4 Responses to “Excuses to not advocate web framework X”

  1. Gregg Bolinger Says:

    I guess my question is…Do you just not do Java Web Development? You’ve knocked out most of the major players. Ah, maybe you’ve rolled your own? :)

  2. Wayland Chan Says:

    I’m also curious what you use then. It’s easy to sit on your couch and bash every major framework. How about something of benefit and making a suggestion?

    Are you still using Servlets?

    out.println(”Regards”);

  3. Hung Tang Says:

    Oh yeah–I do Java web development, and I use whatever framework that’s agreed upon from the start of the project. Or if the decision was mine, then I have my favourites, and you probably have one or few as well.

    To be fair to the other frameworks, I have to “tease” (not bash) every one of them even including the one I enjoy working with the most presently. The point is no matter which framework you think is the “greatest”, there’s always going to be ‘fanboys’ of other frameworks that’s praising them and riding them as hard as you do with your own choice.

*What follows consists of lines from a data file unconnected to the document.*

Simulation summary

CdZnSnO4 (Pmma) (-1.6% biaxial strain in the (001) plane) was studied in vdW-DF-cx, where its mean atomic volume equals 13.0 Å³ per atom.

Within DFT-PBE, CoAgInSb (Pmn21) is found to have a ΔHf of 0.11 eV per atom.

Ni3Pt (Fm-3m) was studied in DFT (LDA), where its net spin moment equals 0.00 μ_B/atom. In the lab, Ni0.75Pt0.25 (alloy) shows a saturation moment per atom of 0.44 μB.

GaPO4 (I-4) was studied in DFT-PBE, where its mean atomic volume equals 15.5 Å³ per atom. Experiment gives GaPO4 (P3121) a volume of 12.74 Å³/atom (293 K, diffraction).

Within revPBE, FeVC (P3m1) (-0.8% [0001] uniaxial strain) is found to have a mean atomic volume of 10.3 Å³ per atom.

Within DFT (LDA), Ga3In4BN8 (Pm) is found to have a directionally averaged hole effective mass (harmonic mean) of 0.159 m₀.

Within DFT (LDA), copper peroxide (Cmcm) (at a pressure of 20 GPa) is found to have a mean atomic volume of 7.9 Å³ per atom. Experiment gives CuO2 (Fmmm) at ambient pressure a volume of 18.93 Å³/atom (diffraction).

Within PET-OMat-S (machine-learned potential), RuPbGeTaO6 (F-43m) is found to have a lowest zone-centre optic mode frequency (negative when imaginary) of -169.6 cm^-1.

Within DFT-HSE06, Hf2LaNaO6 (Amm2) is found to have a calculated min. direct gap of 5.573 eV.

Within DFT-PBEsol, Ti2MgO4 (Fd-3m) (at a pressure of 2.5 GPa) is found to have a DOS near EF (about ±0.4 eV) of 0.558 states/eV per atom.

Within PET-MAD-S 1.6+D3(BJ) (machine-learned potential), Be2HgSeTe2 (Imm2) (remark: without LO-TO splitting) is found to have a highest Γ-point phonon frequency of 495 cm^-1.

Within DFT-PBE, Ga3Sc2BN6 (Cm) is found to have a mass per unit volume of 4.771 g/cm³, a mean NN distance of 1.861 angstrom, an a of 11.38 angstrom, a lattice parameter b of 3.249 angstrom, a cell length c of 7.485 angstrom and a β angle of the conventional unit cell of 97.87 degrees.

Within DFT-PBEsol, Ti2W5 (Fmmm) (+1.5% uniaxial strain along [001]) is found to have a DOS near EF (about ±0.2 eV) of 0.899 states/eV per atom, a strain-induced change in total energy of 2.883 meV per atom and a uniaxial stress (tension positive) of 4.115 GPa.

Within DFT-PBEsol, GaAuSc2Ge2 (Pmm2) is found to have a calculated energy band gap of 0.00 eV.

Sn4Ag3Au2Co3 (P2/m) was studied in r2SCAN+rVV10, where its DOS near EF (about ±0.4 eV) equals 0.424 states/eV per atom, its spin polarization near EF equals -22.67 % and its largest local spin magnetic moment μ_spin equals 1.542 μ_B.

WSTe (P-6m2) was studied in rev-vdW-DF2 (remark: doubtful: the gap is so narrow that the bands may be crossed or inverted), where its calculated energy band gap equals 0.03 eV.

Within DFT (LDA), ordered W0.25Mo0.75Te2 (P-6m2) is found to have a calculated energy band gap of 0.70 eV.

Pt3CoSi4 (Pm) was studied in DFT-PBE, where its DOS near EF (about ±0.2 eV) equals 0.283 states/eV per atom.

wurtzite boron phosphide (P6_3mc) (at a pressure of 5 GPa) was studied in HSE06@PBE, where its calculated energy band gap equals 1.45 eV. Measurements on BP (zinc blende, F-43m) at ambient pressure find a band gap of 2.0 eV.

Within RPBE, ordered SnS0.5Te0.5 (P4/mmm) (at a pressure of 2 GPa) is found to have a lowest zone-centre optic mode frequency (negative when imaginary) of -113.6 cm^-1.

Within MS2, ordered Hf0.75Zr0.25O2 (P-42m) is found to have a calculated energy band gap of 4.68 eV.

PbHfSr2O6 (C2/m) was studied in DFT-r2SCAN, where its avg. NN distance at the Pb site (6 neighbors) equals 2.164 angstrom.

HfSiC2 (P3m1) was studied in GW (G0W0 from PBE), where its calculated energy band gap equals 1.57 eV.

Within DFT-PBEsol, a 2D sheet of vanadium dioxide (remark: doubtful) is found to have a net spin moment of 0.33 μ_B/atom.

Within MACE-MPA-0 (machine-learned potential), tetramanganese nitride (P-43m) (remark: without LO-TO splitting) is found to have a highest Γ-point phonon frequency of 607 cm^-1.

Within DFT-PBE, Ta2NbVSi4 (Pmmm) is found to have a ΔHf of -0.26 eV per atom.

Within DFT-PBE, BiFeSc2O6 (R3) is found to have a mass per unit volume of 5.946 g/cm³, a mean NN distance of 2.074 angstrom, an a of 5.472 angstrom, a cell length c of 14.56 angstrom and an avg. NN distance at the Fe site (6 neighbors) of 2.097 angstrom.

MnS (P63/mmc) (at 6 GPa) was studied in r2SCAN+rVV10, where its net spin moment equals 0.00 μ_B/atom.

Within DFT-PBEsol, ordered Pd3Ga0.5Al0.5 (P4/mmm) (at a pressure of 1.5 GPa) is found to have a DOS near EF (about ±0.2 eV) of 0.808 states/eV per atom.

VRuSi4 (P4/mmm) was studied in DFT-PBEsol, where its ΔHf equals -0.32 eV per atom.

hafnium germanate (P2_1/c) was studied in DFT-PBEsol, where its mean atomic volume equals 11.0 Å³ per atom. In experiments on HfGeO4 (I41/a), the volume is 10.34 Å³/atom (diffraction).

Within DFT-r2SCAN, PbSn (Pm-3m) is found to have a ΔHf of 0.16 eV per atom.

    What I find interesting is that there always seems to be an excuse(prejudice maybe?) for not wanting to believe that there maybe something else better. I’m just merely stating the obvious.

  4. Dan Allen Says:

    My only response to the JSF comment, and this is by no means to defend this horrible problem in JSF, is that the default life cycle should have had Ajax incorporated from day one. The immediate=true problem is a workaround in a non Ajax world. With Ajax4jsf (now RichFaces) available, it truly makes JSF live up to its purpose. I will let you judge if that purpose is a good one, but at least it works now how it was designed. Of course, we need to get this into the standard or else it is hard to call it JSF, but hopefully with Gavin (and Seam folks) working with the JSF team, things will happen.